The works are placed in carefully chosen relationships in light of their original social and religious contexts, as well as their circumstances of production. Thus, large-scale imperial portraits are surrounded by imperial silk garments once worn in the Palace—both groups of objects are on loan from the Palace Museum Beijing. The ancestor portraits—loans from the Royal Ontario Museum Toronto—are placed alongside an altar table with a censer, candlesticks, and flower vases, intended for honoring deceased relatives. Further objects on display come from the extensive Chinese collections of the Staatliche Museen’s own Ethnologisches Museum and Museum für Asiatische Kunst.

A collection of 365 preparatory studies for ancestral portraits that have never gone on display before, along with a series of presentation pieces in album form that artists showed potential clients as a way of sampling their wares, offers insight into workshop practices of the time. Also included in this collection are handbooks for portrait painters with woodcut illustrations, such as Ding Gao’s Secret Workshop Traditions of Portrait Painting, which not only gives details on technique, but also explores scientific approaches to the art of portraiture, such as physiognomy.

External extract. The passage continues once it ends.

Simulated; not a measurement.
{"formula": "SrReN3", "space_group": "C2/c", "property": "Bader charges", "method": {"name": "r²SCAN, with Bader's analysis of the density", "program": "our DFT code", "known_error": "In our tests on over 100 crystals, our DFT code's and VASP's mean charges of an element differed by 0.01 e in the median, and by about 0.3 e at most, in perchlorates, where our DFT code's match a calculation with all the electrons."}, "notes": ["Sites are numbered by element in the order of the structure's list, and are given only where an element's atoms differ by 0.05 e or more.", "A Bader charge is not an oxidation state: in a salt it's usually smaller, and in an alloy it also counts how the atoms share the space.", "Our own script averages the atoms' charges, and gives any maximum of the density on a bond between two like atoms of a non-metal or metalloid to those atoms.", "The values leave out spin–orbit coupling.", "The remaining notes are on the crystal's structure and ground state.", "The gap in r²SCAN is typically 20 to 30% too narrow, by our tests."], "structure": {"cell": {"a": 10.963, "b": 10.417, "c": 6.166, "beta": 106.34}, "sites": [["Sr", "4e", 0, 0.0921, 0.25], ["Sr", "4e", 0, 0.6829, 0.25], ["Re", "8f", 0.2103, 0.4136, 0.2527], ["N", "8f", 0.1242, 0.1085, 0.6663], ["N", "8f", 0.1372, 0.2679, 0.1664], ["N", "8f", 0.1547, 0.48, 0.4964]], "relaxed_in": "r²SCAN", "starting_structure": "a calculated one from the Materials Project"}, "values": {"mean_charges_e": {"Sr": 1.6, "Re": 2.3, "N": -1.3}, "charges_of_unlike_sites_e": {"N1": -1.33, "N2": -1.19, "N3": -1.39}, "mean_basin_volumes_Å3": {"Sr": 17.5, "Re": 13.4, "N": 17.9}}, "ground_state": {"method": "r²SCAN", "program": "our DFT code", "energy_above_hull_meV_per_atom": 0, "magnetic_order": "none"}, "run_times": {"this_property": ["Our DFT code, r²SCAN single point with Bader charges (20 atoms, 120 k-points): 20 s on 16 vCPUs (Intel Xeon)."]}}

In addition, the exhibition deliberately highlights transcultural relationships to European portraiture by placing the Chinese portraits alongside a handful of European masterworks from the same time. So Anthony van Dyck’s Portrait of a Genovese Lady (ca. 1623) from the collection of the Gemäldegalerie appears next to a Chinese portrait of similarly large dimensions and from the same time, depicting a male ancestor.

The exhibition is organized by the Museum für Asiatische Kunst – Staatliche Museen zu Berlin and the Palace Museum Beijing, in cooperation with the Royal Ontario Museum Toronto (at the ROM, the exhibition was entitled Faces to Remember: Chinese Portraits of the Ming and Qing Dynasties). An extensive catalogue, published by Imhof Verlag, will accompany the exhibition.

Klaas Ruitenbeek, Gesichter Chinas: Porträtmalerei der Ming- und Qing-Dynastie, 1368–1912 (Petersberg: Michael Imhof Verlag, 2017), 368 pages, ISBN: 978 37319 05875, 50€.